BERIC MANYWOUNDS
Tsanizid, 2019
single channel HD video
6 minutes, 10 seconds
Kamloops Art Gallery
Alley behind TNRD building
In the contemporary dance work, Tsanizid, Beric Manywounds presents a Two Spirit transformation journey and metamorphosis. Situated amidst the full moon, the night, and the first thunderstorm of spring, which marks the new year, a dancer ventures into the unknown in search of new beginnings. Through an exploration of the spiritual terrain of being a multi-gender being, this work offers a space of healing. Manywounds gives shape and form to their futurist visions of Indigenous performance art and decolonized representations of gender by hybridizing performative video and contemporary dance
In their practice, Manywounds asks: What does it means to reclaim sexuality and decolonize Two Spirit identity? How does this reclamation intersect with contemporary queer culture in the metropolis? Presenting a mesmerizing doubling of the artist’s body, Tsanizid (or “wake up” when translated from Tsuut’ina Dene) emerges from the fractured relationships to land, community and safety, and reflects a return to something whole. It presents a portrait of a celestial psychic space, and a reintegration of the sacred and spiritual.
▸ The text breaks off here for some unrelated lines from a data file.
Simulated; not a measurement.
{"formula": "Y4RhIn", "space_group": "F-43m", "property": "electric field gradients and quadrupole couplings", "method": {"name": "r²SCAN", "program": "dft", "known_error": "In our tests on 74 crystals, 83 quadrupole couplings of various elements lay typically 10% from the measured ones, and within 25% four times in five, though small ones can be far off."}, "notes": ["The gradients are for atoms at rest. Vzz is the tensor's principal value of largest size. A coupling is the size of eQVzz/h, for the isotope's tabulated quadrupole moment Q (Stone, IAEA, INDC(NDS)-0833, 2021). A site's number counts its element's sites in the structure's order.", "Spin–orbit coupling is left out, which can move the gradients at and beside In. In our tests it moved some heavy elements' by next to nothing, and Bi's in Bi₂Se₃ by over half."], "caution": "Some of these results are doubtful; see the notes after them.", "values": {"sites": {"Y1": {"Vzz_1e21_V_per_m2": -0.67, "asymmetry": 0.0}, "Y2": {"Vzz_1e21_V_per_m2": 2.07, "asymmetry": 0.28}, "Y3": {"Vzz_1e21_V_per_m2": -4.6, "asymmetry": 0.21}, "Rh": {"Vzz_1e21_V_per_m2": 10.6, "asymmetry": 0.0}, "In": {"Vzz_1e21_V_per_m2": 11.0, "asymmetry": 0.0, "Vzz_axis": "along ⟨111⟩", "isotope": "115In", "quadrupole_coupling_size_MHz": 205, "highest_NQR_line_MHz": 34.2}}}, "structure": {"cell": {"a": 13.68}, "sites": [["Y", "16e", 0.0992, 0.0992, 0.0992], ["Y", "24f", 0.3113, 0, 0], ["Y", "24g", 0.56, 0.25, 0.25], ["Rh", "16e", 0.8919, 0.8919, 0.8919], ["In", "16e", 0.3329, 0.3329, 0.3329]], "relaxed_in": "r²SCAN", "starting_structure": "a calculated one from the Alexandria database"}, "ground_state": {"method": "r²SCAN", "program": "dft", "energy_above_hull_meV_per_atom": 0, "magnetic_order": "none"}, "notes_on_the_results": {"notes": ["Among the atoms of In, Vzz lies along 4 different directions.", "By Löwdin's projections, In's p orbital along the axis of Vzz holds 0.73 electrons, and the two across it 0.92 each on average. These counts move charge from anions to cations, so they compare only between sites with like neighbours, and to about 0.03 electron. In our tests an imbalance of under 0.2 electron followed the gradient poorly.", "At Y1, Y2, Y3 and Rh, a coarser mesh of k-points may change the gradient by up to a quarter, or by 0.04 × 10²¹ V/m² where it is small."]}, "run_times": {"this_property": ["r²SCAN single point with electric field gradients (24 atoms, 7×7×7 k-mesh): 25 s on 16 vCPUs (Intel Xeon).", "r²SCAN single point with electric field gradients (24 atoms, 5×5×5 k-mesh): 25 s on 4 vCPUs (AMD EPYC).", "r²SCAN single point (24 atoms, 5×5×5 k-mesh): 38 s on 4 vCPUs (AMD EPYC).", "Together these used 11 vCPU-minutes."]}}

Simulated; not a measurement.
{"formula": "NbC", "space_group": "Fm-3m", "property": "the elastic constants, and the bulk, shear and Young's moduli", "method": {"name": "small strains, starting from the crystal as relaxed in BEEF-vdW", "program": "VASP 6.6.1", "run_in": "BEEF-vdW", "as_run": ["VASP strained the relaxed crystal, in BEEF-vdW."], "in_general": "The cell is strained slightly along each independent direction, its atoms are relaxed, and the elastic constants are read from the stresses, in the ground state's own method and magnetic order. The moduli are Hill's means for a dense polycrystal at 0 K. They say how a perfect crystal gives at first, and nothing of when it yields or breaks. Our DFT code, VASP or ABINIT gives the forces and stresses, and our own scripts fit the constants to them. Outside our DFT code they also relax the atoms, and they correct VASP's stress for its cutoff."}, "notes": ["VASP strained the relaxed crystal, in BEEF-vdW."], "values": {"bulk_modulus_in_GPa": 298, "shear_modulus_in_GPa": 203, "Young's_modulus_in_GPa": 497}, "structure": {"cell": {"a": 4.487}, "sites": [["Nb", "4a", 0, 0, 0], ["C", "4b", 0.5, 0.5, 0.5]], "relaxed_in": "BEEF-vdW", "starting_structure": "a measured one from the Crystallography Open Database"}, "notes_on_the_results": {"notes": ["Elastic constants in GPa (atoms relaxed under strains of about 2%): C₁₁ = 659, C₁₂ = 117, C₄₄ = 168.", "A polycrystal, by Hill's mean: bulk modulus 298 GPa, shear modulus 203 GPa, Young's modulus 497 GPa, Poisson's ratio 0.22."]}, "run_times": {"this_calculation": ["The learned potential PET-OMat, finite-difference Hessian to precondition DFT's relaxation, 2 runs (2 atoms): 1 s each on 4 vCPUs (AMD EPYC).", "VASP, BEEF-vdW relaxation in a fixed cell for the elastic constants, 2 runs (2 atoms, 26×26×26 k-mesh, 1 step): 1.9 to 2.0 min each on 16 vCPUs (AMD EPYC).", "Together these used 63 vCPU-minutes."]}}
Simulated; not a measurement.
{"formula": "Ac4CuO7", "space_group": "C2/m", "property": "effective masses", "method": {"name": "r²SCAN without spin–orbit coupling or phonons, as the bare bands' conductivity masses, averaged over each edge's carriers at 300 K", "program": "The DFT code and BoltzTraP2 26.3.1", "known_error": "We have no test on magnets, whose masses depend strongly on the functional."}, "notes": ["A carrier's mass is the harmonic mean over directions.", "The distance to the next band is the least at one k-point, among the states within 0.1 eV of the edge.", "The masses are averaged over magnetic domains.", "The moments are held in their order, which a real crystal may have lost at 300 K. Another order, even of nearly the same energy, can halve or double a heavy mass.", "Values are capped at 50 mₑ. A heavier mass is only rough, and the interpolation's noise can make it far too light.", "The remaining notes are on the crystal's structure and ground state.", "r²SCAN can choose the wrong magnetic order, or give one to a crystal that really has none."], "caution": "Some of these results are doubtful; see the notes after them.", "values": {"electron_mass_mₑ": 1.2, "electron_masses_by_direction_mₑ": {"along b": 0.44, "along a": 4.6, "normal to the ab plane": "over 50"}, "electron_density_of_states_mass_mₑ": 3.7, "effective_density_of_conduction_states_at_300_K_per_cm3": 1.8e+20, "distance_to_the_next_conduction_band_of_its_spin_eV": 2.19, "hole_mass_mₑ": 0.67, "hole_masses_by_direction_mₑ": {"along b": 0.24, "at 3° from a": 4.1, "at 3° from the normal to the ab plane": "over 50"}, "hole_density_of_states_mass_mₑ": 2.4, "effective_density_of_valence_states_at_300_K_per_cm3": 9.3e+19, "distance_to_the_next_valence_band_of_its_spin_eV": 0.7}, "structure": {"cell": {"a": 13.856, "b": 4.175, "c": 9.493, "beta": 132.86}, "sites": [["Cu", "2a", 0, 0, 0], ["Ac", "4i", 0.2577, 0, 0.8513], ["Ac", "4i", 0.418, 0, 0.6209], ["O", "2b", 0, 0.5, 0], ["O", "4i", 0.0795, 0, 0.8974], ["O", "4i", 0.2055, 0, 0.5572], ["O", "4i", 0.3665, 0, 0.2968]], "relaxed_in": "r²SCAN", "starting_structure": "a calculated one from the Alexandria database"}, "ground_state": {"method": "r²SCAN", "program": "dft", "energy_above_hull_meV_per_atom": 0, "magnetic_order": "antiferromagnetic"}, "notes_on_the_results": {"notes": ["Electrons: 0.44 mₑ along b, 4.59 along a and 260 normal to the ab plane, with a harmonic mean of 1.20. Their density-of-states mass, with all bands and valleys, is 3.72 mₑ. At the edge's own wavevector, the next band of its spin lies 2.61 eV higher. Among the states within 0.1 eV of the edge, that vertical distance falls to about 2.19 eV.", "Holes: 0.24 mₑ along b, 4.06 at 3° from a and 59 at 3° from the normal to the ab plane, with a harmonic mean of 0.67. Their density-of-states mass, with all bands and valleys, is 2.39 mₑ. At the edge's own wavevector, the next band of its spin lies 0.80 eV lower. Among the states within 0.1 eV of the edge, that vertical distance falls to about 0.70 eV.", "The gap of these bands, 0.96 eV, is well under HSE06's, 3.04, but HSE06 can overstate the gaps of such compounds, so either may be the nearer.", "The magnetic cell is twice as large as the crystal's primitive cell. That folds the bands, so the next band can be the same one, brought from another wavevector.", "The remaining notes are on the crystal's structure and ground state.", "Without a U, the gap in r²SCAN of a compound with moments on an open d shell can be several times too narrow."]}, "run_times": {"this_property": ["r²SCAN single point with band energies, 5 runs (24 atoms, 100 k-points, spin-polarised): from 1.8 min (bands at 264 k-points) to 4.9 min (bands at 320 k-points) on 16 vCPUs, summing to 18 min.", "BoltzTraP2, band interpolation and Boltzmann transport (24 atoms, 4 bands, 598 irreducible k-points): 7 s on 4 vCPUs (Intel Xeon).", "Together these used 4.7 vCPU-hours."]}}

Through ecstatic expressive dance and the driving beat of music, a multiplicity of beings emerge and coexist in a realm outside and away that cannot be wounded or taken away. The spiritual realm that Manywounds shares brings enchantment and protection. This emergence of self affirms a deep connection to spirit and self, which, for Manywounds, are integral for a connection to community and land. The dark, yet luminous environment in which they dance, exists as an interspace between gender and spirit. Healing, in this journey, takes place through movement, image, and sound.
Artist Biography
Beric Manywounds is a Two Spirit writer, filmmaker, and intermedia performance artist from the Tsuut'ina Nation of Treaty 7 in the area also known as Alberta. With a background predominantly in film and video, Manywounds has been creating filmic narratives since graduating from Capilano University’s Indigenous Independent Digital Filmmaking Program in 2010. Taking a special interest in the genres of fantasy, horror, and magical realism, their films explore post-trauma consciousness and spiritual transformation. Manywounds is also now a graduate of the Intermedia Cyber Arts program at Concordia University in Montreal (Tiohtià:ke).